For the last 13 years, Tesla has combated companies and automakers that have set forth a path to dethrone the electric car entity from its post as the best EV maker in the world. However, Tesla has never been even remotely challenged by an all-electric car company that has been established in recent memory. Most likely, this is due to Tesla’s domination of the electric vehicle sector in nearly every category, including battery tech, software, vehicle design, and autonomy.
This has not stopped CEOs of other automakers from making outlandish claims with their vehicles, and Milton was just one of many. Since the 2018 lawsuit that Nikola filed against Tesla for allegedly taking design ideas from the Nikola One and implementing them into the Tesla Semi, it seems Milton has been the only CEO to actually convince some people that their product is meaningful and groundbreaking, despite not having much of a product at all. Considering Nikola admittedly misled shareholders about the capabilities of its all-electric commercial vehicle, there should be a hint to the CEOs of the companies that do and will exist in the future: don’t lie about your product, and don’t insight shareholders to believe something that is true.
This point should be common sense and should be evidently clear, but it is something that should set other CEOs of emerging automakers to tread carefully with their words and claims. Taking advantage of a highly marketable and quickly growing EV sector requires a strategic entrance into the market. Lying about the capabilities of what your vehicles might be able to do in the future, simply is not a great move. Over time, things may be established and successful with the dedication and hard work of teams of engineers and others. But until that day, it may be best to stop claiming things about the product, and simply release some kind of evidence that the company is not “an intricate fraud,” as Hindenburg Research called it.
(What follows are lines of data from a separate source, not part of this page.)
Relaxed structures from a DFT study of these cases:
- a 2-atom Cu cluster on bare rutile TiO2(110)
- a single Cu adatom on bare rutile TiO2(110)
- a 3-atom Cu cluster on bare rutile TiO2(110)
- a 4-atom Cu cluster on bare rutile TiO2(110)
- a 5-atom Cu cluster on bare rutile TiO2(110)
- a 6-atom Cu cluster on bare rutile TiO2(110)

They can include metastable forms and reference structures, such as a clean host or a free molecule. Learned potentials proposed many of the starting structures, and made any amorphous part.

A clean slab (H12O78Ti36), relaxed in r2SCAN+rVV10 with the first 54 atoms held:
126
Lattice="10.9719 0 0 3.3121 10.4601 0 0 0 28.6" pbc="T T F"
H 0.693 0.504 2
H 3.074 2.247 2
H 5.455 3.991 2
H 7.835 5.734 2
H 10.216 7.477 2
H 12.597 9.221 2
H 6.2 1.511 2.433
O 2.484 1.582 2.391
O 4.865 3.325 2.391
H 8.581 3.255 2.433
H 10.962 4.998 2.433
O 7.245 5.068 2.391
H 2.371 6.741 2.433
O 9.626 6.812 2.391
H 4.751 8.485 2.433
O 12.007 8.555 2.391
H 7.132 10.228 2.433
O 3.415 10.299 2.391
O 6.676 0.872 3.001
O 9.057 2.615 3.001
O 11.438 4.358 3.001
O 2.846 6.102 3.001
O 5.227 7.845 3.001
O 7.608 9.588 3.001
Ti 0 0 4.27
Ti 5.486 0 4.27
O 9.032 0.152 4.27
O 4.321 1.591 4.27
Ti 2.381 1.743 4.27
Ti 7.867 1.743 4.27
O 11.413 1.895 4.27
O 6.701 3.335 4.27
Ti 4.761 3.487 4.27
Ti 10.247 3.487 4.27
O 2.821 3.639 4.27
O 9.082 5.078 4.27
Ti 1.656 5.23 4.27
Ti 7.142 5.23 4.27
O 5.202 5.382 4.27
O 11.463 6.822 4.27
Ti 4.037 6.973 4.27
Ti 9.523 6.973 4.27
O 7.583 7.125 4.27
O 2.871 8.565 4.27
Ti 6.417 8.717 4.27
Ti 11.903 8.717 4.27
O 9.963 8.869 4.27
O 5.252 10.308 4.27
O 6.676 0.872 5.538
O 9.057 2.615 5.538
O 11.438 4.358 5.538
O 2.846 6.102 5.538
O 5.227 7.845 5.538
O 7.608 9.588 5.538
O 2.401 1.73 6.308
O 4.782 3.474 6.308
O 7.163 5.217 6.308
O 9.544 6.96 6.308
O 11.924 8.704 6.308

Se 1.989 19.667 12.169
Se 5.99 19.671 12.164
Se 11.946 16.343 12.422
K 12 18.868 14.419

A slab (In72KSe72, charge -1), relaxed in HSE06:
145
Lattice="24.2335 0 0 -12.1167 20.9868 0 0 0 21" pbc="T T F"
Se 9.793 19.652 6.536
Se 8.035 16.239 7.039
Se 5.962 19.828 7.042
Se 16.137 2.352 7.144
Se 20.23 2.387 7.133
Se 10.104 12.801 7.141
Se 3.976 16.287 7.095
Se 12.181 16.33 7.128
Se 0.015 2.316 7.204
Se 12.093 2.337 7.212
Se -2.002 5.829 7.234
Se 10.083 5.822 7.224
Se 14.128 5.836 7.189
Se 18.178 5.845 7.166
Se -4.03 9.333 7.186
Se 0.003 9.312 7.222
Se 4.03 9.297 7.223
Se 8.07 9.305 7.211
Se 12.117 9.318 7.188
Se 16.16 9.33 7.184
Se -6.046 12.827 7.184
Se -2.024 12.821 7.201
Se 2.002 12.802 7.187
Se 6.034 12.779 7.156
Se 14.151 12.821 7.163
Se -8.064 16.334 7.227
Se -4.047 16.331 7.219
Se -0.028 16.318 7.188
Se -10.079 19.836 7.182
Se -2.047 19.828 7.222
Se 1.968 19.823 7.157
Se 8.047 2.334 7.263
Se 2.018 5.786 7.287
Se 6.044 5.802 7.263
Se -6.089 19.842 7.283
Se 3.998 2.31 7.363
In 10.068 17.604 8.117
In 8.158 20.908 8.12
In 6.041 17.479 8.236
In 16.133 0.002 8.36
In 14.134 3.5 8.433
In 18.193 3.489 8.383
In -4.03 6.994 8.438
In 16.164 6.995 8.43
In -6.049 10.498 8.434
In 10.097 10.492 8.431
In 14.139 10.503 8.428
In -8.072 13.997 8.434
In -0.005 13.987 8.442
In 4.031 13.982 8.397
In 8.068 13.973 8.357
In 12.118 14.014 8.378
In 2.008 17.487 8.398
In 11.789 20.768 8.385
In 12.094 -0.001 8.453
In -1.953 3.459 8.468
In 10.075 3.493 8.485
In 0.013 6.979 8.499
In 4.015 6.969 8.507
In 8.062 6.98 8.485
In 12.111 6.994 8.452
In -2.016 10.487 8.456
In 2.017 10.478 8.465
In 6.045 10.474 8.452
In -4.042 13.996 8.454
In -6.063 17.508 8.494
In -2.032 17.494 8.464
In -10.091 17.566 8.456
In -4.069 20.98 8.506
In 1.927 3.416 8.602
In 6.026 3.48 8.55
In -8.186 20.948 8.594
In 20.398 0.007 10.929
In 10.206 17.667 10.925
In 6.061 17.491 11.024
In 0.634 0.371 11.145
In 16.151 0.039 11.155
In 14.144 3.504 11.232
In 18.197 3.493 11.177
In -4.035 7.016 11.233
In 16.167 6.993 11.228
In -6.048 10.5 11.232
In 10.106 10.499 11.23
In 14.139 10.506 11.226
In -8.058 13.985 11.229
In 0.014 13.999 11.24
In 4.058 14.005 11.198
In 8.109 13.971 11.153
In 12.123 14.016 11.172
In 2.041 17.499 11.198
In 12.135 0.002 11.251
In -1.939 3.511 11.283
In 6.041 3.488 11.345
In 10.093 3.496 11.284
In 0.011 7.008 11.301

Hf 0.318 3.185 16.626
Tb 0.205 8.361 16.726
O 1.9 4.527 16.757
Tb 7.25 8.391 16.782
O 5.499 7.062 16.914
Po 7.389 3.116 16.978
O 8.922 6.94 17.003
Hf 3.817 8.337 17.075
O 1.346 1.614 17.166
O 2.097 9.368 17.226
O 9.079 1.966 17.436
Hf 1.927 0.431 18.611
O 10.479 4.338 18.696
O 0.354 7.11 18.728
O 4.187 9.643 18.727
O 10.467 9.736 18.714
O 6.833 2.075 18.767
O 7.413 4.65 18.793
O 3.544 7.171 18.757
O 7.319 7.324 18.844
O 3.906 4.415 18.881
Hf 9.01 6.108 18.907
O 7.252 9.993 18.865
Tb 1.993 5.572 18.957
Tb 5.489 5.994 18.962
Hf 9.053 0.669 19.187
O 3.521 1.6 19.316
Hf 5.432 0.675 19.398
O 0.512 1.556 19.665
Hf 0.328 8.429 20.402
Hf 3.662 8.402 20.45
Hf 7.263 8.554 20.445
Hf 0.009 3.308 20.467
Hf 3.873 3.285 20.453
Hf 7.17 3.39 20.456
O 8.775 2.131 20.551
O 9.061 7.369 20.559
O 5.465 7.464 20.618
O 2.018 9.843 20.633
O 5.532 2.102 20.837
O 1.936 4.179 20.775
O 1.976 7.251 20.76
O 5.517 4.634 20.909
O 8.955 4.667 20.89
O 5.54 9.943 20.944
O 8.98 9.919 20.889
O 0.233 3.491 22.563
O 3.73 3.483 22.565
O 7.227 3.487 22.567
O 0.231 8.741 22.564
O 3.732 8.735 22.556
O 7.231 8.739 22.56
O 0.233 0.767 22.75
O 3.733 0.762 22.758
O 7.233 0.766 22.753
O 0.23 6.018 22.761
O 3.731 6.009 22.752
O 7.232 6.014 22.755
Hf 1.978 4.899 23.047
Hf 5.481 4.894 23.046
Hf 8.982 4.901 23.048
Hf 1.981 10.149 23.042
Hf 5.483 10.148 23.042
Hf 8.983 10.15 23.043
Hf 0.233 2.234 24.145
Hf 3.732 2.232 24.149
Hf 7.232 2.232 24.148
Hf 0.232 7.488 24.149
Hf 3.732 7.482 24.14
Hf 7.232 7.485 24.143
O 1.978 3.526 24.521
O 5.477 3.527 24.525
O 8.984 3.526 24.518
O 1.984 8.778 24.515
O 5.481 8.777 24.514
O 8.981 8.779 24.516
O 1.98 1.084 24.571
O 5.485 1.085 24.57
O 8.983 1.084 24.571
O 1.984 6.337 24.572
O 5.482 6.336 24.566
O 8.979 6.338 24.577

A slab (Hf24O109Po2Si24Tb6), relaxed in r2SCAN:
165
Lattice="10.5 0 0 0 10.5 0 0 0 29" pbc="T T F"
O 8.848 3.365 5.135
O 1.021 2.878 5.155
O 9.662 0.844 5.286
O 3.728 3.622 5.321
O 1.872 5.429 5.342
O 8.934 8.699 5.283
O 8.555 5.945 5.365
O 5.6 1.878 5.623
O 6.349 4.383 5.617
Si 10.038 2.383 5.675
Si 2.183 3.877 5.751
Si 7.954 4.515 5.881
O 3.03 7.819 5.969
Si 8.817 10.15 6.017
Si 5.149 3.364 6.069
Si 9.135 7.288 6.084
O 4.617 9.996 6.138
O 7.244 10.468 6.134
Si 1.817 6.752 6.297
O 0.26 7.228 6.262
Si 5.798 0.552 6.514
Si 4.233 8.568 6.804
O 5.679 7.827 6.999
O 10.024 2.492 7.303
O 2.139 3.711 7.372
O 8.223 7.359 7.443
O 8.171 4.303 7.497
O 9.385 9.998 7.519
O 4.959 3.397 7.697
O 2.187 6.271 7.809
O 5.723 0.973 8.096
Si 9.48 3.697 8.245
Si 6.803 7.678 8.168
O 0.044 4.913 8.348
O 3.749 8.803 8.318
O 1.15 9.013 8.316
Si 1.66 4.864 8.404
Si 10.202 9.527 8.8
Si 5.203 2.299 8.859
O 6.921 9.107 8.897
Si 2.458 8.786 9.258
O 7.1 6.662 9.468
O 9.566 8.117 9.486
O 6.39 2.907 9.791
O 9.043 3.386 9.767
O 3.999 2.046 9.94
O 2.25 4.65 9.864
O 9.95 0.057 10.003
O 2.29 7.485 10.207
Si 8.465 7.23 10.277
O 2.753 9.966 10.341
Tb 7.507 10.187 10.62
O 9.239 5.889 10.832
O 4.758 4.83 10.859
Si 5.959 3.749 11.116
Si 8.842 4.35 11.063
O 5.441 10.188 11.133
Si 3.146 4.741 11.184
O 7.939 8.135 11.55
Si 3.938 9.903 11.51
Si 3.903 2.098 11.606
O 7.286 4.484 11.642
Si 2.404 7.512 11.845
O 2.883 3.322 11.947
O 5.36 2.637 12.139
O 9.64 3.614 12.223
O 2.765 5.95 12.183
O 3.703 8.457 12.227
O 3.441 0.747 12.344
O 8.81 0.969 12.353
Po 0.162 10.108 12.395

When companies can effectively manufacture a product worth value and prove to people, especially shareholders, that they are for real about entering the sector, there is a significant amount of respect that heads toward the entity that came through. Skepticism is a commonly displayed trait, especially in the electric vehicle sector, because so many companies have come and gone, setting up their own expectations that are quite lofty, only to come short. This inevitably leaves many EV enthusiasts, especially Tesla owners and fans, feeling let down for what could eventually come.
Without a doubt, there will be some people that will inevitably take advantage of excited investors who are passionate about the possibility of sustainable energy and transportation. Based on the allegations set forth by the U.S. Department of Justice against Milton, he is one of those individuals and this statement could be proven in a federal courtroom in the coming months. “The one thing fraudsters have in common – they’re liars, cheaters, and thieves,” Inspector-in-Charge Phillip R. Bartlett said. He added that if an investment opportunity seems too good to be true, it probably is.